Someone might argue against this idea, saying something like “I have always wanted to go back to school and become a (blank), but I have to work and so I don’t have much time. It would take me several years just to get the degree!”
So what? The time is going to pass anyway, whether you are moving towards a positive goal or not!
Therefore, start moving towards a positive goal.
Suggestion number five: create something
Maybe you do not necessarily want to start a new career or chase after your dream job in recovery. If not, that’s fine.
But you should be looking to take some action, and create something positive in your life.
For example, I started a website about addiction and recovery, and grew it to the point that it became a natural meeting place for many people who were looking to make positive changes in their lives. I added a discussion forum to the website and now people meet there every day to try to help each other.
This is an example of creating something in recovery, something that became “bigger than myself” and eventually took on a life of its own.
We all have unique talents and abilities in our lives, and the time to unleash them and is in recovery. After eliminating the drugs and alcohol, you have boundless opportunity to create something amazing in your life. Again, the time is just going to pass anyway, whether you are actively creating positive experiences or not.
So you may as well take action, and aim to create something in your life.
Ask yourself: “What are you good at, and how can you best help others?” The answer to this question should help guide you to your next creative endeavor.
Suggestion number six: take control of your finances
One of the biggest sources of stress in recovery can be money. As such, making your financial health a part of your conscious holistic approach can be a really important step.
It is fair to say that some people in recovery have jeopardized their sobriety due to poor money management. It can and does happen.
No one needs this extra source of stress in their recovery, so make a conscious decision to avoid it. If you have debt or money problems hanging over your head, then that is a huge negative in your life that needs to be eliminated.
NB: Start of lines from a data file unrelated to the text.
* K₂Fe₄GeO₉ (No. 5): PBE+U unit-cell edge length a 8.617 Å, length of lattice vector b 13.76 Å, c-axis lattice parameter 6.117 Å, conventional unit cell angle β 134.0 °
* Pt₂Ni₃Ge₂Si₃ (No. 156), pressure: 3 GPa: r²SCAN unit-cell edge length a 3.651 Å, c-axis lattice parameter 12.86 Å, crystallographic density D_x 8.903 g/cm³, average nearest-neighbour interatomic distance 2.379 Å, shortest Si–neighbor distance in the first coordination shell 2.320 Å, maximum distance from Si to its first-shell neighbors 2.601 Å
* La₂TiNiO₆ (No. 123): GGA-PBEsol unit-cell edge length a 3.871 Å, c-axis lattice parameter 7.688 Å, crystallographic density D_x 6.923 g/cm³, average nearest-neighbour interatomic distance 2.063 Å
* Co2MoSi3 (Pmc21): GGA-PBE unit-cell edge length a 3.442 Å, length of lattice vector b 8.731 Å, c-axis lattice parameter 5.144 Å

First-principles data

interstitially incorporated C close to where the SiO2 film meets the 4H-SiC(11-20) substrate, 0.8 Å into the amorphous SiO2 from interface 1, bonded to 1 C + 1 O at charge +2, bonded to 1 C + 1 O + 1 Si at charge 0 by TASK (remark: one site in one model; a metastable level in HSE06; the same calculation in HSE06 missed its lab check) → ε(+2/+1) − E_VBM, 4H-SiC 1.81 eV, ε(+1/0) − E_VBM, 4H-SiC 0.37 eV
interface-adjacent O vacancy in the Al2O3/4H-SiC(0001) heterostructure, 3.4 Å from the Si-face 4H-SiC (0001) interface (interface 1) into the amorphous Al2O3, bonded to 3 Al by HSE06 (remark: one site in one model; a metastable level; includes a wider rearrangement of the stack; not converged with the cell's size; this method missed its lab check) → ε(+1/0) − E_VBM, 4H-SiC 1.10 eV, E_C − E(+1/0) for 4H-SiC 2.04 eV, E(+1/0) − E_V, with E_V of amorphous Al2O3 3.02 eV, E_CBM(a-Al2O3) − ε(+1/0) 2.42 eV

| Compound | Space group | System | measured | Functional | Remark | Result |
|---|---|---|---|---|---|---|
| Hg$_{2}$MnS$_{2}$Se$_{2}$Zn | P1 | +1.5% biaxial strain in the (001) plane | - | r2SCAN | - | V/N 25.2 Å³ per atom |
| CNNbZr | R3m | - | - | PBEsol | - | ΔH$_{f}$ -1.21 eV per atom |
| LiN$_{3}$ | R$\bar{3}$m | - | - | HSE06 | - | V/N 11.2 Å³ per atom |
| HfPtS4 | P-3m1 | -2% biaxial strain in the (0001) plane | - | LDA | - | lowest zone-center optical phonon frequency (negative if imaginary) 32.81 cm^-1 |
| Ag$_{3}$FTe | R3 | - | - | SevenNet-0 (machine-learned potential) | - | bulk modulus 18 GPa |
| GeNiPtSi | Pmm2 | at 5 GPa | - | SOGGA | - | lowest zone-center optical phonon frequency (negative if imaginary) 141.4 cm^-1 |
| Ba$_{2}$GeO$_{4}$ | I4/mmm | +2% uniaxial strain along [001], other dimensions held | - | HISS | - | computed band gap 5.16 eV |
| AlCoHfRu | F$\bar{4}$3m | on the lattice of HfRuIrAl | - | r2SCAN | - | near-Fermi-level density of states (DOS, window half-width ≈ 0.2 eV) 0.071 states/eV per atom; maximum spin magnetic moment on a single atom 0.055 μ_B |
| PtTeY$_{2}$ | R3m | - | - | rev-vdW-DF2 | - | V/N 27.3 Å³ per atom |
| Hf$_{5}$Sc | P$\bar{6}$2m | - | - | HSE06 | - | ΔH$_{f}$ -0.02 eV per atom |
| BiO$_{4}$Y | I4$_{1}$/amd | - | - | r2SCAN+D3(BJ)-ATM | - | ΔH$_{f}$ -2.05 eV per atom |
| Ga$_{5}$N$_{6}$Sc | P3m1 | - | - | r2SCANh | - | computed band gap 3.17 eV |
| TiPtAu2 | Cmcm | - | - | SOGGA11 | - | near-Fermi-level density of states (DOS, window half-width ≈ 0.2 eV) 0.770 states/eV per atom |
| ZrS2 | R-3m | +0.5% biaxial strain in the (0001) plane | unstrained ZrS2 (P-3m1): highest zone-centre phonon 335 cm⁻¹ (Raman at room temperature) | r2SCAN+D3(BJ) | without LO-TO splitting | highest phonon wavenumber at q = 0 (without LO–TO splitting) 349 cm^-1 |
| HScTe | P$\bar{6}$m2 | - | - | HSE06 | - | computed band gap 1.17 eV |
| MgZnSiO4 | Imma | - | - | PBEsol | - | electron effective mass m* 0.33 m_0 |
Simulation summary

| Compound | System | Functional | Remark | O 1s binding energy shift without final-state effects, relative to the O average in the defect-free film [eV] | Initial-state oxygen 1s core-electron binding energy minus that of the same atom without the defect [eV] |
|---|---|---|---|---|---|
| amorphous InGaZnO4 with a low mass density of 5.53 g cm⁻³ | O atom (bonded to 1 In, 1 Ga and 1 Zn; 3.22 Å from the defect) at an O vacancy holding one H (charge -1; as H on metal; the missing O was bonded to 1 In, 1 Ga and 1 Zn; nearest metals Zn at 1.8 Å, In at 2.4 Å, Ga at 2.8 Å, In at 2.9 Å and Zn at 3.0 Å) | r2SCAN meta-GGA | not checked against measurements; a learned potential made the glass; metals trap two of the electrons, and in HSE06 such forms are almost never as stable as charge +1; includes a lasting rearrangement of the glass; without the cell's charged background, about 0.2 eV higher per unit of positive charge; with the core hole its sign may differ | -0.09 | -0.02 |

DFT results

| crystal | space group | system | measured | theory | remark | result |
|---|---|---|---|---|---|---|
| NaFe₂AgF₇ | Imma | - | - | DFT (r2SCAN) | - | maximum local spin moment 4.190 μB |
| Ga₅NP₂As₂ | R3m | - | - | PET-OMAD-S (machine-learned potential) | - | softest optical mode frequency at q = 0 (negative if unstable) 43.85 cm⁻¹ |
| CaTiO₃ (calcium titanium trioxide) | Amm2 | - | CaTiO3 (orthorhombic perovskite, Pnma): smallest direct gap 3.5 eV (Gamma-Gamma, approximate) | RPBE | - | computed minimum direct energy gap 3.074 eV |
| Li₄Fe₃CoO₈ | C2/m | - | - | PBE+U | - | unit cell dimension a 10.30 Å; cell length b 5.885 Å; lattice parameter c 5.091 Å; β angle of the conventional unit cell 109.3 deg |
| Pt₅Ni₃ | Cmm2 | -1% (100) biaxial strain | - | MEAM (force field) | - | elastic strain energy 2.826 meV per atom; average in-plane stress (σxx + σyy)/2 (tensile > 0) -3.335 GPa |
| Zn₂SbBr | R3m | - | - | DFT (LDA) | - | elastic stiffness c33 52.51 GPa; elastic stiffness c44 9.93 GPa |
| Ge4S2SeTe | I-4m2 | - | - | DFT (r2SCAN) | - | enthalpy of formation -0.06 eV atom⁻¹ |
| HfSiO₄ (hafnium(IV) silicate) | F4̄3m | - | HfSiO4 (I41/amd): volume 10.73 Å³/atom (diffraction) | r2SCAN+D3(BJ)-ATM | - | V/N 22.9 Å^3/atom |
| ordered Si₀.₇₅Ge₀.₂₅O₂ | C2 | - | - | rigid-ion Morse (force field) | - | V/N 14.5 Å^3/atom |
| TaVO5 | P21/m | at 1.5 GPa | - | DFT (r2SCAN) | doubtful | electron effective mass m* 3.03 m_0 |
| CoNiRh₄S₈ | F4̄3m | - | - | MACE-MPA-0 (machine-learned potential) | - | arithmetic mean of the Voigt and Reuss shear moduli 40.54 GPa; Hill Young's modulus EH 107.5 GPa; elastic stiffness c11 161.5 GPa; elastic stiffness c12 73.47 GPa; elastic stiffness c44 38.38 GPa |
| HfSnO₄ | Cmmm | +1% (001) biaxial strain | - | hybrid DFT (HSE06) | - | computed minimum direct energy gap 3.757 eV |
| TaO2 | I41/a | - | - | MACE-MPA-0 (machine-learned potential) | - | V/N 11.9 Å^3/atom |
| Pb₂SeCTe₅ | P3m1 | - | - | hybrid DFT (HSE06) | doubtful: the step to a band edge, which was taken from another method's bands, may not hold here | computed VBM–CBM gap 0.00 eV |
| cubic perovskite KNiF3 | Pm-3m | +0.75% biaxial strain in the (001) plane | - | PBEsol+U | not the ground state | V/N 13.0 Å^3/atom |
| Cu₆Hg₃As₄S₁₂ | R3 | - | - | r2SCAN+D3(BJ) | - | electron effective mass m* 0.14 m_0 |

You can take control of such things by asking for help, and then following some suggestions. While the scope of fixing your finances is a bit outside of this article, you can get the basics down by ruthlessly cutting your spending while at the same time seeking stable income sources.
It’s tough, it takes discipline, but the effort is well worth it. If you can learn to take control of your financial life, it will not only reduce your stress, but it will also teach you the discipline that is necessary to help you stay clean and sober. This is the essence of how the holistic approach really works, in that one growth experience can teach you a lot about other parts of your life too.
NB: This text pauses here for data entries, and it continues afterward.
DFT results

VTl2F4 (I4/mmm, No. 139) | PBEsol+DMFT | largest lasting moment of a d shell in the paramagnet: 2.957 μB | largest instantaneous moment of a d shell: 2.998 μB
CaRhSn (P4/nmm, No. 129) | PBEsol+DMFT | largest lasting moment of a d shell in the paramagnet: 0.079 μB | largest instantaneous moment of a d shell: 1.122 μB | mass enhancement of the quasiparticles: 1.063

{"compound": "rhombohedral LuNbC₂ (lutetium niobium carbide)", "space_group": "R-3m", "method": "DFT (PBE)", "density of states at the Fermi level [states/eV per atom]": 0.166, "mean Fermi velocity [10⁵ m/s]": 5.163}
{"compound": "HfN", "space_group": "Fm-3m", "system": "at 9 GPa", "method": "DFT (PBEsol)", "density of states at the Fermi level [states/eV per atom]": 0.294, "mean Fermi velocity [10⁵ m/s]": 11.17}
{"compound": "tetragonal Ti₂Fe₄SnC (titanium iron tin carbide)", "space_group": "P4/mmm", "system": "external pressure of 5 GPa", "method": "DFT-LDA", "density of states at the Fermi level [states/eV per atom]": 0.221}
{"compound": "cubic Mn", "space_group": "Fm-3m", "method": "LAK", "density of states at the Fermi level [states/eV per atom]": 1.180, "mean Fermi velocity [10⁵ m/s]": 4.333}
{"compound": "CePd2Si2", "space_group": "I4/mmm", "system": "-2.4% biaxial strain in the (001) plane, other dimensions held", "method": "PW91", "density of states at the Fermi level [states/eV per atom]": 1.141}
{"compound": "orthorhombic W-Mn compound WMn", "space_group": "Cmmm", "method": "DFT-LDA", "density of states at the Fermi level [states/eV per atom]": 0.916, "mean Fermi velocity [10⁵ m/s]": 4.448, "spin polarisation near the Fermi level [%]": 37.76, "largest spin moment on one atom [μB]": 1.284}
{"compound": "tetragonal Ru-Pd-Al compound RuPdAl₂", "space_group": "P4/mmm", "system": "with the lattice vectors of RuNiAl₂", "method": "DFT-LDA", "density of states at the Fermi level [states/eV per atom]": 0.194, "mean Fermi velocity [10⁵ m/s]": 8.106}
{"compound": "trigonal TaNbC (tantalum niobium carbide)", "space_group": "P3m1", "method": "DFT (PBE)", "density of states at the Fermi level [states/eV per atom]": 0.251}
Computed values

r2SCAN meta-GGA gives Si8P5S2 (space group No. 12) a formation energy of -0.2 eV per atom.

RPBE predicts that a slab of platinum on rhodium on palladium (111) subjected to +2 percent strain has an energy of the most favorable exchange with the second layer of 0.20 eV and an OH scaling-relation residual of 0.18 eV.

DFT (PBEsol) gives a cubic (3C) BP layer with a thickness of 5 µm and a doping density of 2 × 10¹⁵ cm⁻³ an energy relative to the constituent binaries of 0.0 meV/atom.

DFT (PBEsol) gives Ga2AsSb at a strain of +1.7% an energy relative to the constituent binaries of 31.5 meV/atom.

Suggestion number seven: find a way to help others
All of this sort of ties into what you might think of as your ultimate goal in using the holistic approach: helping others.
This does not mean that you have to become a door mat or that you have to live a life of service.
Instead, your holistic effort should focus on self improvement at the core, and then use that self improvement in order to better help others.
What are your unique gifts and talents, and what can you best to in order to help the world? How can you make a positive change and create a huge impact on the world? Find out what that is, and then do it!
If you are nowhere near a position where you will allow yourself to think that big, then no problem! Start making changes in your own life, and start seeking positive growth experiences for yourself. As you do this, you will eventually reach a point where you will see a natural way for you to reach out and help others.
But getting to this point requires you to push yourself toward holistic growth first. As Ghandi said, “be the change you wish to see in the world.”
Push to make positive changes yourself, then later you will see how you can be of great service to others, without sacrificing yourself at all. This is the path of true holistic growth in recovery.